Famously: https://www.youtube.com/watch?v=8AyVh1_vWYQ

OK, that's a little harsh, but, yes, consumer electronics companies are always on the hunt for the next mass craze in the segment. Remember how everyone needed a 3D TV --not---, or how everyone needed a 240Hz TV --not-- and now everyone needs 4K --not? Consumer electronics companies are constantly throwing stuff up on the wall to see if anything will take off or if they can trigger a new "need" or "must have" through marketing and back-door content creation.

The reality has been that almost everything past the transition to HD and LCD TV's has failed to engage because, well, people don't need it. The transition from CRT's to LCD's, accelerated artificially due to RoHS [1], had a visible and measurable (in layman's terms) step improvement. People could derive satisfaction from spending the money and they, eventually, fell in line and behaved like good little consumers. Yet the entire transition had to be engineered at a massive level. I'd recommend anyone interested in the subject and, in particular, how it is that we got HDTV, read a nice little book titled "Defining Vision":

http://www.amazon.com/Defining-Vision-Broadcasters-Governmen...

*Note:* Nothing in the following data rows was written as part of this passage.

Calculated properties

Formula & Symmetry & Method & Imaginary part of the dielectric constant due to interband transitions at 3 eV & Imaginary part of the dielectric constant due to interband transitions at 5 eV \\
\hline
Ti3Co2Ir & P4/mmm & DFT-r2SCAN & 25 & 12 \\
Ca$_4$SiAs & #123 & DFT-r2SCAN & 7.3 & 7.5 \\
ordered Mg$_{0.2}$Zn$_{0.8}$Ag & #123 & DFT-r2SCAN & 11 & 2.8 \\
CaNiGe$_2$ & #71 & DFT-r2SCAN & 13 & 8.4 \\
At the HISS level, a (010)-oriented surface of gadolinium monosilicide (Pnma, no. 62) (d_slab = 7.7 Å) shows an E_vac − E_F of 3.25 eV. According to r2SCAN, a (110)-oriented surface of Pt3Ag5 (P4/mmm, no. 123) (d_slab = 7.9 Å) has an E_vac − E_F of 4.60 eV. According to SOGGA, a (110)-oriented surface of Ti2TaNi (P4/mmm, no. 123) (d_slab = 6.3 Å) has an E_vac − E_F of 4.33 eV. At the r2SCAN level, a (100) surface slab of WRh2Co (~8 Å slab cut parallel to {0001} of the hexagonal parent structure, with Ir occupying the outermost Co sites) (remark: doubtful) shows an E_vac − E_F of 5.34 eV. At the r2SCAN level, a (110)-oriented surface of BaCd (Pm-3m, no. 221) (d_slab = 14.7 Å) shows an E_vac − E_F of 2.52 eV. At the AM05 level, a (100)-oriented surface of B19 TiAu (d_slab = 4.6 Å) shows an E_vac − E_F of 3.87 eV. According to r2SCAN, a (110)-oriented surface of MnFeNi2 (Pmmm, no. 47) (d_slab = 8.1 Å) (remark: not the ground state) has an E_vac − E_F of 4.72 eV. According to PBEsol, a (111) surface slab of WMo (around 7 Å in thickness) has an E_vac − E_F of 4.33 eV.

Computed values

At the PBEsol level, PdNiGeSi (P4mm) (+0.8% (100) biaxial strain) shows a lattice constant c of 4.969 Å, a density of 8.204 g/cm³, a mean distance to the nearest neighbour of 2.376 Å, a shortest distance from Ge to its first shell of neighbours of 2.369 Å, a longest distance from Ge to its first shell of neighbours of 2.811 Å and a strain normal to the (100) plane of -1.491 %.
At the PET-OMat-S (machine-learned potential) level, the copper manganese tin sulfide Cu2MnSnS4 (I-4) shows a volume of 20.6 Å³ per atom.
According to RPBE, CuHgO2 (P3m1) has a density of states within about 0.2 eV of the Fermi level of 0.930 states/eV per atom and a mean Fermi velocity of 1.648 10⁵ m/s.
At the PBE level, CaCu5-type SrCu5 (P6/mmm) (+3% (0001) biaxial strain) shows a volume of 16.9 Å³ per atom. In experiments on unstrained SrCu5 (P6/mmm), the volume is 16.21 Å³/atom (diffraction).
r2SCAN+rVV10 run on TiN/o-Hf0.5Zr0.5O2/TiN stack in short circuit ((001)-oriented Pca2_1 film, Ti-terminated (111) electrodes), 6 cation planes thick, ordered alloy, rock-salt TiN strained to fit the film, abrupt single-domain model, polarization counted from cubic fluorite, at the interface that the polarization points away from (remark: not checked against measurements; the film became distorted at an interface) finished: areal number density of film Hf to electrode Ti contacts = 12.6 per nm², minimum d(Hf–Ti) across the interface (film Hf, electrode Ti) = 2.90 Å, avg. contact length, film Hf to electrode Ti = 3.39 Å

chalcopyrite CuGaSe2 (I-42d) | hybrid DFT (HSE06) | calculated E$_g$ 1.31 eV; vs observed: band gap 1.67 eV (chalcopyrite)
BiSbTe3, neutral Bi-on-Te antisite (next to 2 Bi and 1 Sb) in a sheet, 20-atom cell | DFT-PBEsol | calculated largest energy gap near the Fermi level 0.636 eV | calculated gap between the highest occupied and lowest unoccupied levels 0.000 eV
ordered In$_{0.5}$Ga$_{0.5}$N (Pmc2$_1$), (010) face, film thickness 11.7 Å | DFT-PBEsol | ionization energy 5.16 eV
B2 IrAl (Pm-3m), Fe substituting for Al, 1 in 16 | RPBE (remark: doubtful: it includes the strain energy of another functional's geometry) | substitutional energy 1.77 eV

- Sc6SiGeC2 (Fm-3m), -0.8% biaxial strain in the (001) plane: SevenNet-0 (machine-learned potential) lowest optical phonon at the zone centre (negative if imaginary) -92.75 cm⁻¹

I'll just mention a tid-bit that might have a bunch of readers go off and buy it: We have to thank Donald Rumsfeld for it. Yes, that Donald Rumsfeld, ex. Secretary of Defense, etc.:

https://en.wikipedia.org/wiki/Donald_Rumsfeld

If you think we got HDTV on technical grounds...well, read the book.

That's a long way around to say we don't have better imaging systems because the segment of the population who might legitimately need them is minuscule and has virtually no market power. A better imaging system would be a set of very expensive laboratory instruments used for a range of what I'll term esoteric tasks. In the meantime, what we have today is beyond good enough for anyone watching the World Cup or an episode of Lucy.

[1] https://en.wikipedia.org/wiki/Restriction_of_Hazardous_Subst...


can't emphasize that point enough really - it's also why these products have an incredibly hard time conquering the market: no one realises they "should want this" because as far as they can tell, there's no reason to. I am super happy about the move to 4K, but until 4k displays are ubiquitous (TV + desktop at the very least) I don't expect camera manufacturers to push their chip shops to true rec.2020 4K sensors (they already cover part of rec.2020, but they still lack response in the greens)


I love to see good articles on color. Thanks for the submission.


wow, I did not know how RGB sensors map to the XYZ color coordinates like this, and that we can record light-induced resistance! I learned a lot from this article.